*TEXT PASSAGE:*
____
Why ? and how to fix it?

thanks
from Peter (cm****@hotmail.com)

Mar 14 '07 #2

P: n/a
cm****@hotmail.com wrote:
Hi
I am using gcc

void peter(){
int x;
LABEL1:
int y; <--------------- Error

}

But this is ok:
void peter(){
int x;
LABEL1:
; <---- Add an empty line here
int y;

}
Why ?
You can only label statements. `int y;` isn't a statement.
and how to fix it?
Rip out the LABEL1:. The odds are /terribly/ good that you
don't need a label, even outside your example. Certainly
there are times where they're useful, just as there are
times when you need a rib-spreader or a bomb-disposal squad,
but that doesn't mean you have to spray them round your code
like baby-food.

--
Chris "electric hedgehog" Dollin
"A facility for quotation covers the absence of original thought." /Gaudy Night/

Mar 14 '07 #3

P: n/a
cmk...@hotmail.com wrote:
Hi
I am using gcc

void peter(){
int x;
LABEL1:
int y; <--------------- Error
I think a label must precede on or more statements. int y; isn't one.
>
}

But this is ok:
void peter(){
int x;
LABEL1:
; <---- Add an empty line here
int y;

}

Why ? and how to fix it?
I'm curious as to what you're trying to do that needs such ugly
constructs?

Mar 14 '07 #4

P: n/a
On Mar 14, 11:05 am, "santosh" <santosh....@gmail.comwrote:
cmk...@hotmail.com wrote:
Hi
I am using gcc
void peter(){
int x;
LABEL1:
int y; <--------------- Error

I think a label must precede on or more statements. int y; isn't one.
Correct.

In C++, by the way, a declaration is a statement, so there it would be
valid. It would have been nice if C99 copied C++'s rules regarding
declarations after other statements more completely.
}
But this is ok:
void peter(){
int x;
LABEL1:
; <---- Add an empty line here
int y;
}
Why ? and how to fix it?

I'm curious as to what you're trying to do that needs such ugly
constructs?
I've run into this problem myself with case labels:

switch (i)
{
case 0:
fun1();
break;

case 1:
int j = fun2(i);
if (i == j)
error();
break;
}

Some ways of fixing it:

case 1:
{
int j = fun2(i);
if (i == j)
error();
break;
}

or

int j;
case 1:
j = fun2(i);
if (i == j)
error();
break;

or basically from the original post:

case 1: {}
int j = fun2(i);
if (i == j)
error();
break;

Mar 14 '07 #5

P: n/a
cm****@hotmail.com wrote:
Hi
I am using gcc

void peter(){
int x;
LABEL1:
int y; <--------------- Error
}

Why ? and how to fix it?
____
*TASK ITEM:*
In the discussion thread on C labels above, what does one reply say a declaration is in C++?

*SOURCE DATA:*
____
Simulation summary

## the aqueous reaction HF + GeH(OH)(GeH3)2 → H2 + GeF(OH)(GeH3)2, undissociated molecules at 1 mol/L in pure water, no explicit solvent
LC-ωPBE-D3(BJ)/SMD//B3LYP-D4 results
remark: checked against only a few measurements; the continuum hydrates HF too weakly
Gibbs free energy of reaction at 25 °C: -46.2 kJ mol⁻¹

## reaction in water with HCl and Ta(O)(OH)<sub>2</sub>(NHTa(O)(OH)<sub>2</sub>) as reactants and Ta(O)(OH)<sub>2</sub>(NH<sub>2</sub>) and Ta(O)Cl(OH)<sub>2</sub> as products, undissociated solutes at 1 mol L⁻¹ in pure water, no explicit solvent molecules
r2SCAN-D4/SMD//B3LYP-D4 results
remark: checked against only a few measurements
Gibbs free energy of reaction at 25 °C: -67.9 kJ mol⁻¹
Calculated properties

compound, space group, case, observed, functional, remark, calculated energy gap [eV]
gamma-SnF2, P41212, "(001) surface, 10.3 Å film", -, LDA, -, 2.85
MgTaNbO6, P-421m, "(100) slab, 7.1 Å thick", -, HSE06@PBE, "doubtful: the step to a band edge, which was taken from another method's bands, may not hold here", 4.83
vacancy-ordered double perovskite cesium hexabromoplatinate, Fm-3m, "(110) slab, 3.9 Å thick", bulk Cs2PtBr6 (Fm-3m): optical gap = 1.88 eV (powder), r²SCAN, -, 2.09
Ni5PtSi3, Amm2, -, -, LDA, -, 0.00
lonsdaleite (carbon), P63/mmc, "(0001) slab, 10.4 Å slab, dangling bonds saturated with H", "bulk C (phase not stated): band gap = 5.5 eV (293 K, insulating carbon)", SCC-DFTB+LJ (tight binding), -, 7.21
TiTa2N3, I4/mmm, "(001) surface, 19.5 Å film", -, LDA, -, 0.00
BiSbTe3, -, two-dimensional (2D) nanosheet, -, HSE06@PBE, -, 1.19
In2SbAs, Cm, -, "InAs0.50Sb0.50 (alloy, zinc blende, F-43m): band gap = 0.11 eV (film, 5 K, magneto-infrared transmission)", PBEsol, -, 0.00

DFT results

KCoFeF7 (space group Imma) / r2SCAN+U / largest local moment: 3.92 Bohr magnetons / J$_{s}$: 0.08 T / E(lowest non-FM order) − E(FM): -96 meV per magnetic atom
cubic LuScF$_{6}$ (space group Fm$\bar{3}$m) / HSE / theoretical minimum direct band gap: 9.43 eV / mass per unit volume: 3.86 g/cm3
Mn2Os (space group Fd-3m) / GGA-PBE / bulk modulus B$_{0}$: 317 GPa
rhombohedral K$_{4}$MgP$_{2}$ (space group R$\bar{3}$m) / r²SCAN / magnetization M: 0.00 μB per atom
____
*SOLUTION TO THIS EXERCISE:*
In C++, a declaration is a statement.